Clear paranoid note on labor and capital: standard rhetoric assumes labor is the little guy and capital is the big guy, and the pattern of stock ownership in the US bears this out. However, if the pattern shift and a much higher amount of stock is held by the majority of the people (probably through institutional means, especially "private savings accounts") look to the well- organized wealthy minority to find other ways of maintain their economic dominance - through executive compesation or other measures.
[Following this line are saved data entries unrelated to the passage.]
Calculated properties

Ca$_2$Pt$_2$In(010) surface [C2/c, no. 15] (thickness t = 5.6 Å) was studied in MACE-MPA-0 (machine-learned potential), where its surface energy σ equals 0.76 J/m2.
Sb substituting for Ge in Mn2Co3Ge [P-3m1] (1 in 6) was studied in DFT (PBEsol), where its substitution energy E$_{sub}$ equals 0.91 eV.
YSc$_4$N$_5$(100) surface [C2/m, no. 12] (thickness t = 9.3 Å) was studied in DFT (PBEsol), where its CBM depth below vacuum equals 3.20 eV.
terbium oxychloride(100) surface [P4/nmm, no. 129] (thickness t = 3.9 Å) was studied in HSE06 hybrid DFT, where its net magnetic moment μ equals 2.00 μB per atom.
Within MS-PBEl, Co$_2$FeGe [Pm$\bar{3}$m, no. 221] (remark: doubtful) is found to have a spin polarization around the Fermi energy of -13.10 %.
Within r2SCAN meta-GGA, Cd$_2$HgSSeTe [C2, no. 5] is found to have a volumetric mass density of 6.158 g cm⁻³, a mean nearest-neighbor separation of 2.646 Å, a length of lattice vector a of 6.221 Å, a lattice constant b of 18.48 Å, a c of 6.231 Å and a β (conventional cell) of 90.05 degrees.
Within EAM (force field), TaFe$_2$Pt(100) surface [I$\bar{4}$m2, no. 119] (thickness t = 7.4 Å) is found to have a surface energy σ of 2.45 J/m2.
Within r2SCAN+SOC, SrIr$_2$SnSb(100) surface [P4/nmm, no. 129] (thickness t = 6.6 Å) is found to have a theoretical band-gap energy of 0.00 eV.
Within r2SCAN meta-GGA, CaAuBiSe$_3$(100) surface [P2$_1$/m, no. 11] (thickness t = 15.1 Å) (remark: doubtful: it includes the strain energy of another functional's geometry) is found to have a surface energy σ of 0.41 J/m2.
barium bismuth oxyborate [P$\bar{1}$, no. 2] was studied in rSCAN, where its theoretical widest gap in the density of states around E$_F$ equals 3.458 eV and its theoretical occupied-unoccupied gap equals 3.458 eV.
HgSb$_2$(110) surface [I4$_1$/amd, no. 141] (thickness t = 10.3 Å) was studied in HSE06 hybrid DFT (remark: doubtful: it includes the strain energy of another functional's geometry), where its surface energy σ equals 0.41 J/m2.
MgRu$_2$Sn$_2$(100) surface [P4/mbm, no. 127] (thickness t = 3.7 Å) was studied in DFT (PBEsol), where its work function equals 4.41 eV.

One of the interesting things about bankrupt companies is that the capitalists are wiped out completely (stock owners) or receive small or negative returns (bond holders of varying precedence), while the "executive "laborers" may make out very well indeed, through golden parachutes and transition incentive plans.
Proposal.
- The first step in resolving the social security problem is to actually build on a principle that's makes actuarial sense. Here's one: in the first year that social security payouts would exceed social security payouts under the current, the total amount that is paid out is reduced until its in balance.
- My preference is that this exclude the revenue from the bonds the social security trust has purchased with previous surpluses, since doing so would make the transition more gradual by not delaying it. The surplus is treated as a national asset and it is only slowly eroded by inflation. This plank isn't essential and is unlikely since it actually involves discipline in the present in favor of the future, not a popular strategy.
- Okay, now the fun part: Congress can now deal with the shortfall however it feels best, with any formula - it can raise payroll taxes to increase the money available for payouts; it can cut benefits or the rate of benfit increases evenly; it can favor lower income recipients or longtime recipients; it can delay retirement age; it can tax or means-test benefits. The only thing it can't do it cook the books and spend money that it doesn't have the guts to raise.
As far as private accounts is concerned, there is one hard way to increase the national savings rate, if that's actually a good idea: make retirement accounts on a tax-deferred or Roth basis mandatory, by payroll deduction. You want people to save 5% of their income - there ya go. People who aren't savings would allasudden have less money to spend - but, frankly my dears, that's the only thing saving is. There are no free lunches.